• Page excerpt:
0

I'm very new to R and working on tidying a data set. I have a large number of columns, where some columns (in .CSV file) contain several comma separated names. For example, I need to split and duplicate the column and give the comma-separated-names individually to each column:

enter image description here

However, I may have more complicated situation, where there are several columns (with different numerical values) with the same repeated multiple names. these column should be split (each column for each name) and to the repeated names should be added suffixes ('.1' or even '.2' if they repeated more times), see here:

enter image description here

I am actively exploring how to do it, but still no luck. Any help would be highly appreciated.

Arnold Klein
  • 2,956
  • 10
  • 31
  • 60
  • Please post a minimal & representative example include sample data. If unsure how to do that, see [here](https://stackoverflow.com/questions/5963269/how-to-make-a-great-r-reproducible-example). This sounds like a job for `strsplit` or `tidyr::separate_rows`. – Maurits Evers May 31 '18 at 23:23

1 Answers1

1

Here's one way:

First lets create some dummy example data using data.table::fread

library(data.table)    
dt = fread(
"a b c,d e f,g,h
1 2 3 4 5
1 2 3 4 5", sep=' ')
#   a b c,d e f,g,h
#1: 1 2   3 4     5
#2: 1 2   3 4     5

cols = names(dt)

Now we use stringr to count occurences of commas in the names, and add columns accordingly. We use recycling in the matrix statement to fill new adjacent columns with the same values

library(stringr)
dt.new = dt[, lapply(cols, function(x) matrix(get(x), NROW(dt), str_count(x, ',')+1L))] 
names(dt.new) <- unlist(strsplit(cols, ','))
dt.new
#    a b c d e f g h
# 1: 1 2 3 3 4 5 5 5
# 2: 1 2 3 3 4 5 5 5

Similarly, in case you prefer to use a base data.frame rather than data.table we can instead do

dt.new = data.frame(lapply(cols, function(x) matrix(dt[[x]], NROW(dt), str_count(x,',')+1L)))
names(dt.new) <- unlist(strsplit(cols, ','))

• Task prompt:
Using the forum thread on splitting columns with comma-separated names, answer these:
1. Which suffixes does the poster want added to repeated names?
2. Which function is used to create the dummy example data?
3. Which package is used to count the commas in the names?

• Supplied material:
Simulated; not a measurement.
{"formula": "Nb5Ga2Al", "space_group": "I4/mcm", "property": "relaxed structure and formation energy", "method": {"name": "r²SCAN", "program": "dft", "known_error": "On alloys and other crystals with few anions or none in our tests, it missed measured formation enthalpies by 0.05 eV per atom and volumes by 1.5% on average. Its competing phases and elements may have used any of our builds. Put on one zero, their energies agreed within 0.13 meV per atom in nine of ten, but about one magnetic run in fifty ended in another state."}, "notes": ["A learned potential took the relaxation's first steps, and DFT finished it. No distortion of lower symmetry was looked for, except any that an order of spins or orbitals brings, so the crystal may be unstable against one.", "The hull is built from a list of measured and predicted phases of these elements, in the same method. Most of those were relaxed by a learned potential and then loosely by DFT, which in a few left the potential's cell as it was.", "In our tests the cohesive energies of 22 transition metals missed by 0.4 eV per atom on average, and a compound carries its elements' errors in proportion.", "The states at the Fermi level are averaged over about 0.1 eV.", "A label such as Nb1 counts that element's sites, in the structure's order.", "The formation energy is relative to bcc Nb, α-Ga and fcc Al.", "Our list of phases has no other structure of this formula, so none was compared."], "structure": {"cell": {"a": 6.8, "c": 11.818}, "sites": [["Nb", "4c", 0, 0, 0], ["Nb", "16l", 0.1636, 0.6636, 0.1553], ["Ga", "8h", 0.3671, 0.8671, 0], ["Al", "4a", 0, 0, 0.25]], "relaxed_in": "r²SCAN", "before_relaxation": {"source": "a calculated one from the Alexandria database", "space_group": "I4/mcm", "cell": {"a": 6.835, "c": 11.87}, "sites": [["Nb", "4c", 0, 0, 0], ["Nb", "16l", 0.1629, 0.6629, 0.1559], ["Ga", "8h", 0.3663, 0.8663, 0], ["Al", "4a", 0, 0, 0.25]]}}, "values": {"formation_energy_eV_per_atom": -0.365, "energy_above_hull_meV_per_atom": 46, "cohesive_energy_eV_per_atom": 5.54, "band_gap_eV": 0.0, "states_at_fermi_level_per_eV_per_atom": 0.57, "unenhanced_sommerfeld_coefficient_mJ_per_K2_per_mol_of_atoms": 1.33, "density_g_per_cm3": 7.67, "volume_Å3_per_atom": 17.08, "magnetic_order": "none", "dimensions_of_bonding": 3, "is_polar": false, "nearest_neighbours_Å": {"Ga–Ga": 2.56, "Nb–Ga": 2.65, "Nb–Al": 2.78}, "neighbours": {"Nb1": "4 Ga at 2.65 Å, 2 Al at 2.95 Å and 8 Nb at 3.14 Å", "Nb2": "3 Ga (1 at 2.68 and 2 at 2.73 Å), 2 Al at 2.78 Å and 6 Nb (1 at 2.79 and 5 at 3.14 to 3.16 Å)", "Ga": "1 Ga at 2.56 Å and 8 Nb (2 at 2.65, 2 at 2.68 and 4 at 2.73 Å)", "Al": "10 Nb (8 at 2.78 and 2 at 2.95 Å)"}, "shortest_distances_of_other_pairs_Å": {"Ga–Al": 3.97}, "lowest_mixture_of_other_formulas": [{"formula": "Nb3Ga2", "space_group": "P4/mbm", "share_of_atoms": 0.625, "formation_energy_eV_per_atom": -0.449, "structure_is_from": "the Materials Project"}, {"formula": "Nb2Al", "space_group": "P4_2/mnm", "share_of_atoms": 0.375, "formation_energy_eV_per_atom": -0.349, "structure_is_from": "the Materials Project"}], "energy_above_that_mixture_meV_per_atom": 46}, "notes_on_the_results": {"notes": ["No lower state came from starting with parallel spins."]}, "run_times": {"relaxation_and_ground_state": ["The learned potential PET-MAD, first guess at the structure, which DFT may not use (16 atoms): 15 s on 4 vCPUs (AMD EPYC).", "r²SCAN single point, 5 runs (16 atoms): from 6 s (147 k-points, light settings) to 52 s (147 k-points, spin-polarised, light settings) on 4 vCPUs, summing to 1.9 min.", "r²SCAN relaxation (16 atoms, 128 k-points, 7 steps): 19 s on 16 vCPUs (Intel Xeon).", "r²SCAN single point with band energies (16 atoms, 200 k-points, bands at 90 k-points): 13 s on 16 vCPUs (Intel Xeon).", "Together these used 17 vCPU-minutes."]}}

---

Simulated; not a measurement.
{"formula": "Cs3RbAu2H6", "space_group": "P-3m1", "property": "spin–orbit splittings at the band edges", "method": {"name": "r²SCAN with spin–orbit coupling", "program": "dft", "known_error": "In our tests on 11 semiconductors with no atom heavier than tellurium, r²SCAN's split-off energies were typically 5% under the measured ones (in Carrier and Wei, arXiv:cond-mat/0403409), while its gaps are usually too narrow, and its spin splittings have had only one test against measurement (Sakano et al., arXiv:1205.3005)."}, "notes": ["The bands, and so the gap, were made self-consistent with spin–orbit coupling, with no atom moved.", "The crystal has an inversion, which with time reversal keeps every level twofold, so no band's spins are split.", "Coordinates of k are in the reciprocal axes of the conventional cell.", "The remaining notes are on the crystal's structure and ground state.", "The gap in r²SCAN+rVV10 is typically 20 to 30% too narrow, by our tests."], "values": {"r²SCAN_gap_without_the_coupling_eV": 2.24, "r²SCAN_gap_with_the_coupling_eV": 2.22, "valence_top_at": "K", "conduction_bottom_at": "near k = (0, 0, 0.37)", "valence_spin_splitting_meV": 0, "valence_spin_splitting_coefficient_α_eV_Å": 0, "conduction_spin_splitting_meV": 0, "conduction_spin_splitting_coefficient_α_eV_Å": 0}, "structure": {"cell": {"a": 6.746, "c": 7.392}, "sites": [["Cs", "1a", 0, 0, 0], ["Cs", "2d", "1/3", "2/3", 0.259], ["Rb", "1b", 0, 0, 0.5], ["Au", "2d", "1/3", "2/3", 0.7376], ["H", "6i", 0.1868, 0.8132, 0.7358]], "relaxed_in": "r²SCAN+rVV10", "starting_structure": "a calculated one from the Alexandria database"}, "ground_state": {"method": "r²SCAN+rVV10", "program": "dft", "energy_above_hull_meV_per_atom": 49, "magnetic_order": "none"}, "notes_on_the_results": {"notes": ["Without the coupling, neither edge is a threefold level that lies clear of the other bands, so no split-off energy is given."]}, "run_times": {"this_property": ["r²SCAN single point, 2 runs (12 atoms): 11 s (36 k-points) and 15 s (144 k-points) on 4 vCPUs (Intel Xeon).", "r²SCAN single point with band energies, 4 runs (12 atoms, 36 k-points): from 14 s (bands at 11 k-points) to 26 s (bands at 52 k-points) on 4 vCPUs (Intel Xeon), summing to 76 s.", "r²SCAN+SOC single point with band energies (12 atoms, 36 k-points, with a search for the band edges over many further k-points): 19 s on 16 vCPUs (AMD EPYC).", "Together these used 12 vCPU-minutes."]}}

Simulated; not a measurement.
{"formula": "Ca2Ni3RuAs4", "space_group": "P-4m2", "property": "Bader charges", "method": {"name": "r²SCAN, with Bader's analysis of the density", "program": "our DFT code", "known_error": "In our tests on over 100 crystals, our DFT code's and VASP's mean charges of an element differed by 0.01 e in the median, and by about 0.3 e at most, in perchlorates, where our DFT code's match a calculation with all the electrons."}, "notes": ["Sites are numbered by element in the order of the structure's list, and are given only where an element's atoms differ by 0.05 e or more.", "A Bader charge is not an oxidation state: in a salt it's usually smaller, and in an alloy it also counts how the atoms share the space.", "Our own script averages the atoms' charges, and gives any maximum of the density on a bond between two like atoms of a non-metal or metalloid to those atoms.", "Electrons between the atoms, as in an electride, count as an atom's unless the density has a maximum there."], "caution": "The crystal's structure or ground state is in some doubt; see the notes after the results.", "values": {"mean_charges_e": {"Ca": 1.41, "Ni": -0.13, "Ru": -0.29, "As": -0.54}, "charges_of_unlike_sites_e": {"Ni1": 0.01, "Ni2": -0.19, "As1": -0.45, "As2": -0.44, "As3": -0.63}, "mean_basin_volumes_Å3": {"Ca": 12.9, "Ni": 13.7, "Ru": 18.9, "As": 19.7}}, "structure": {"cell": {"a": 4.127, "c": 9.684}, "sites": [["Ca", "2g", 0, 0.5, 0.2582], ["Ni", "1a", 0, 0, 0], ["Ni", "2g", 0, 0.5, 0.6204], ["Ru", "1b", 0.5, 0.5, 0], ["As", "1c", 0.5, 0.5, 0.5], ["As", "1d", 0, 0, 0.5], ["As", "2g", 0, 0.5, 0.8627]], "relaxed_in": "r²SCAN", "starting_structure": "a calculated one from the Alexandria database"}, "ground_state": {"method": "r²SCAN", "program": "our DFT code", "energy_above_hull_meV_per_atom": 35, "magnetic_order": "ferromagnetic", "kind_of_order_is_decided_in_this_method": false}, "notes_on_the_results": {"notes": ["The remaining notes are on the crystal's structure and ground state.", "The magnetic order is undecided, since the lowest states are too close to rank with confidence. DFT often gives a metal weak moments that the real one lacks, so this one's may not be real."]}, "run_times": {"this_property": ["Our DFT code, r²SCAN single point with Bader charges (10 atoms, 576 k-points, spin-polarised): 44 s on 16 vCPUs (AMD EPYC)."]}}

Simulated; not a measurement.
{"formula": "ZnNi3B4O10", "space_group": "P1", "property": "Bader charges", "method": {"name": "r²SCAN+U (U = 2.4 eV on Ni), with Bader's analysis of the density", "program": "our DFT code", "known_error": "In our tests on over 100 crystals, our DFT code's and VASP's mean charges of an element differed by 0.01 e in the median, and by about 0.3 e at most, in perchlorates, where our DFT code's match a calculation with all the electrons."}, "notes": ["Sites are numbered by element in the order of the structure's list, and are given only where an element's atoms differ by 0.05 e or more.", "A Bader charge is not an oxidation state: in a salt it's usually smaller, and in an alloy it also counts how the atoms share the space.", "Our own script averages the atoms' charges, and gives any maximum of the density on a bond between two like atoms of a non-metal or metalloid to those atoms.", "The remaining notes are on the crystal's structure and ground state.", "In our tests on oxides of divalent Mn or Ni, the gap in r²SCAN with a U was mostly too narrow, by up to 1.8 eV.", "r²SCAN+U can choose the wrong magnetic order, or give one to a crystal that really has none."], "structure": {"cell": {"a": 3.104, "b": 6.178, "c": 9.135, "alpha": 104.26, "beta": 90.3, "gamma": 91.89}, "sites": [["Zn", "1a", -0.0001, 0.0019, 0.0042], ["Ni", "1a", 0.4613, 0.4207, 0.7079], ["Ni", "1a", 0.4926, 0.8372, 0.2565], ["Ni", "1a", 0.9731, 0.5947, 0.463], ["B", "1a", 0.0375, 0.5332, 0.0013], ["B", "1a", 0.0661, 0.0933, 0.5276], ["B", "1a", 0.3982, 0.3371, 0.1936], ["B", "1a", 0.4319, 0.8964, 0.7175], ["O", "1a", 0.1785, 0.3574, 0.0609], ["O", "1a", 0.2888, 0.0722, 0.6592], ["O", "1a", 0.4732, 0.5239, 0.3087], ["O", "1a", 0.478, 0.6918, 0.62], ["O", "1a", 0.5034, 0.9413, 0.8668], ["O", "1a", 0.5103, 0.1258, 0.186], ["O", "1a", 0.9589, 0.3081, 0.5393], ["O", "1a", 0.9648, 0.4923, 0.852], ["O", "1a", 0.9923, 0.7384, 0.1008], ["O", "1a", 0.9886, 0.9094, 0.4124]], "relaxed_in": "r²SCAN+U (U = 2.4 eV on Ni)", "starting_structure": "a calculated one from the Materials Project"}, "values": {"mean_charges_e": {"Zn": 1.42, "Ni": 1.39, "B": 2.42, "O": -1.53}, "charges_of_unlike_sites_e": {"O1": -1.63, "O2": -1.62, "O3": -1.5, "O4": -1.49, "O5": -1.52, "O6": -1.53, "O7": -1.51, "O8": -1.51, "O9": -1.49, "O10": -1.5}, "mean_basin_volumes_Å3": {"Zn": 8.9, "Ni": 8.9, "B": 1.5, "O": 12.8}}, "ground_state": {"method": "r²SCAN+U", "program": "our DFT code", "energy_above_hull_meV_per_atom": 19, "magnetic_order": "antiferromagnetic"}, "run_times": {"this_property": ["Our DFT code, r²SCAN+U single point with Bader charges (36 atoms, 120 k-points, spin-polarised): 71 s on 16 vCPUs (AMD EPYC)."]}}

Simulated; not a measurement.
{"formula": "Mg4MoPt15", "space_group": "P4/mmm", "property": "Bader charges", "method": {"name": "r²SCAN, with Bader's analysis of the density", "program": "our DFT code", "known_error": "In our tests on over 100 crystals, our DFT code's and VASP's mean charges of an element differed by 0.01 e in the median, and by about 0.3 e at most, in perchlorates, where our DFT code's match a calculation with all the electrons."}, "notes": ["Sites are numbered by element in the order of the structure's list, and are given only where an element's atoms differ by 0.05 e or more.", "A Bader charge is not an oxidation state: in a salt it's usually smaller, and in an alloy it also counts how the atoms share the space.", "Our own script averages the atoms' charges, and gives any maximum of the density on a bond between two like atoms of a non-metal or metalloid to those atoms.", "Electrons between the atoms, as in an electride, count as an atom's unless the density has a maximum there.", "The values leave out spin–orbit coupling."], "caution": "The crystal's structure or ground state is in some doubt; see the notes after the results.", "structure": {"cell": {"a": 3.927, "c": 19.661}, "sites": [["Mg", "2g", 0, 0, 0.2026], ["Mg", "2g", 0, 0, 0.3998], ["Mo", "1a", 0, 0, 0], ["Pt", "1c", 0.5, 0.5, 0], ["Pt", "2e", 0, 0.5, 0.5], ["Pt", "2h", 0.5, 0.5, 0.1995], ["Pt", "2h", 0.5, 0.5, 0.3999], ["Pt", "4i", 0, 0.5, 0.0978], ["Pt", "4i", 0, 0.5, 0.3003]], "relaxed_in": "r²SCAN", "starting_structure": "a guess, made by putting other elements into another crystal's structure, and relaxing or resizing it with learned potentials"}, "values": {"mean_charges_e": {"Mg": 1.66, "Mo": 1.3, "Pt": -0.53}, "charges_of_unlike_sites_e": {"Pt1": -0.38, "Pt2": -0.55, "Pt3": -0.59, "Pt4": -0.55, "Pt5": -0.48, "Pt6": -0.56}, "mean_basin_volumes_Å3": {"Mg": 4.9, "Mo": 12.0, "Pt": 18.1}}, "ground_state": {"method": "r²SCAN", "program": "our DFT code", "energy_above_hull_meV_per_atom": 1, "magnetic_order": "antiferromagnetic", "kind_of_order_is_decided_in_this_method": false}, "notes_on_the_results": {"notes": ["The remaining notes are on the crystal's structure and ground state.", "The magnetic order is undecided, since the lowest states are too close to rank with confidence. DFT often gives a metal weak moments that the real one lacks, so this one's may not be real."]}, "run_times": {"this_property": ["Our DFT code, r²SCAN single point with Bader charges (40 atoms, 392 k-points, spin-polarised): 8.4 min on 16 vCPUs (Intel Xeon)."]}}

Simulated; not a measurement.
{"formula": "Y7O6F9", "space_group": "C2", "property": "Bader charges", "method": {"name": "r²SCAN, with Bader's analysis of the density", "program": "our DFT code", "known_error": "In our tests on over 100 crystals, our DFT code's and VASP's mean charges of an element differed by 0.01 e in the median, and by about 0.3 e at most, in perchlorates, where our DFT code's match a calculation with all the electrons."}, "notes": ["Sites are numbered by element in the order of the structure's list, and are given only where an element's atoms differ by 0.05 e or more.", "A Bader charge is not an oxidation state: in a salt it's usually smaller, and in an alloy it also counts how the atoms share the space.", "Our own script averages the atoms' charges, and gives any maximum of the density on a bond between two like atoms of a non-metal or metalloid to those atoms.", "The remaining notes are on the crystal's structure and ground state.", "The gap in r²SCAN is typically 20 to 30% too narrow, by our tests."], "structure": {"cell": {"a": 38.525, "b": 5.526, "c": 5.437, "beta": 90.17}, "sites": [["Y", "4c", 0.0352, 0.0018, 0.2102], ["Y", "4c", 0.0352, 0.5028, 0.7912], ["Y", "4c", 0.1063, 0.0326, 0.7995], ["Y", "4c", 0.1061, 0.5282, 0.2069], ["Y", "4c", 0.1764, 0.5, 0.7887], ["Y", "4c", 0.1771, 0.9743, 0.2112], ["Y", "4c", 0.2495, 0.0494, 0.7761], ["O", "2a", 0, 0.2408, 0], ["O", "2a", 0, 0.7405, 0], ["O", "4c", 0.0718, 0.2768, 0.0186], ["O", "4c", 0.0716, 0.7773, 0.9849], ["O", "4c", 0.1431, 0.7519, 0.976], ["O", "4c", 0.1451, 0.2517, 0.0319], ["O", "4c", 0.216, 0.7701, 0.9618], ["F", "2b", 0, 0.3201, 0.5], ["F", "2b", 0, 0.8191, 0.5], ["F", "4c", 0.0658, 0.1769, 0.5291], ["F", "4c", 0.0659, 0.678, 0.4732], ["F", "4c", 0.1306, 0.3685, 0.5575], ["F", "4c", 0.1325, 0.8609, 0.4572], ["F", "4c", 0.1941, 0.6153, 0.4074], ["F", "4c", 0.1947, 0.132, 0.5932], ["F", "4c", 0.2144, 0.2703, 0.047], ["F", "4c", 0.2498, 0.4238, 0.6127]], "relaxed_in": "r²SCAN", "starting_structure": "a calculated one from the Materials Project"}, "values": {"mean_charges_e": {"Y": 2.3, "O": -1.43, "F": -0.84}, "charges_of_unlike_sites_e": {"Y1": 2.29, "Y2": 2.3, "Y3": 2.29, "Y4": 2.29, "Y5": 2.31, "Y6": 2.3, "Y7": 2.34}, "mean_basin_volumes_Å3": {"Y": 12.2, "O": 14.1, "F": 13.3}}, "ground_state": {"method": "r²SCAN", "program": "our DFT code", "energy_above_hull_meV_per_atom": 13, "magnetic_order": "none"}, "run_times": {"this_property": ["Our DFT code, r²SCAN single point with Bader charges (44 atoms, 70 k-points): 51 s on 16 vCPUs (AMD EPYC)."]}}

...

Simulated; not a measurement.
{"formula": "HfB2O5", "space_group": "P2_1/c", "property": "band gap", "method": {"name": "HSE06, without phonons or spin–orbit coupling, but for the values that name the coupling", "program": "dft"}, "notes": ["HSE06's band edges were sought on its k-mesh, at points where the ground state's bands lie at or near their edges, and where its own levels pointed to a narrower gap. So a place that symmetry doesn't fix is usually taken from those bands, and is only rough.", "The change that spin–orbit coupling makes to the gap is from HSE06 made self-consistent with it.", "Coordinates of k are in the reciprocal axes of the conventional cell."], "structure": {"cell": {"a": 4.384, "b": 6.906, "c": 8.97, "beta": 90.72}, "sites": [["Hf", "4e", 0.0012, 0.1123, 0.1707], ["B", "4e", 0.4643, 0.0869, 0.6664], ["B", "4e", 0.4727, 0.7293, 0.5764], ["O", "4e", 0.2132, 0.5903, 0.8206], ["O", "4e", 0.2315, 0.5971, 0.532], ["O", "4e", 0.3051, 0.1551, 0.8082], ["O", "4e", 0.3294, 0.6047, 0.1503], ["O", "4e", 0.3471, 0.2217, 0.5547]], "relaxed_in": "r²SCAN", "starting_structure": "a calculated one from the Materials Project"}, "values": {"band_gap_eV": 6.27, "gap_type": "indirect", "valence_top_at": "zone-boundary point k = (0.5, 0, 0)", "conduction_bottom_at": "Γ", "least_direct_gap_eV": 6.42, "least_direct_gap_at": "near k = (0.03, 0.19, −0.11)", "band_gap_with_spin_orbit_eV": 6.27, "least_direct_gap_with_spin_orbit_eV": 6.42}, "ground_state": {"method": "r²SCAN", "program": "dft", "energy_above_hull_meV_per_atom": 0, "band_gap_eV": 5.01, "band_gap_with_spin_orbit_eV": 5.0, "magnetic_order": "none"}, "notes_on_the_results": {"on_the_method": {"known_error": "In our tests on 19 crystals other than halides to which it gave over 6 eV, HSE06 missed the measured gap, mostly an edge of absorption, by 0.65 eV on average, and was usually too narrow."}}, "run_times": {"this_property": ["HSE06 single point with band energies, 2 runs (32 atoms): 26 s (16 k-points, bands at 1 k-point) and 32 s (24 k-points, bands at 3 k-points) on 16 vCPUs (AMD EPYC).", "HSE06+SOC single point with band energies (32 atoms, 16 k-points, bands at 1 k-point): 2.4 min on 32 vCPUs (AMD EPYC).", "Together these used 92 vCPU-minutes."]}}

• Exercise answer:
1. '.1' or even '.2' if they are repeated more times
2. data.table::fread
3. stringr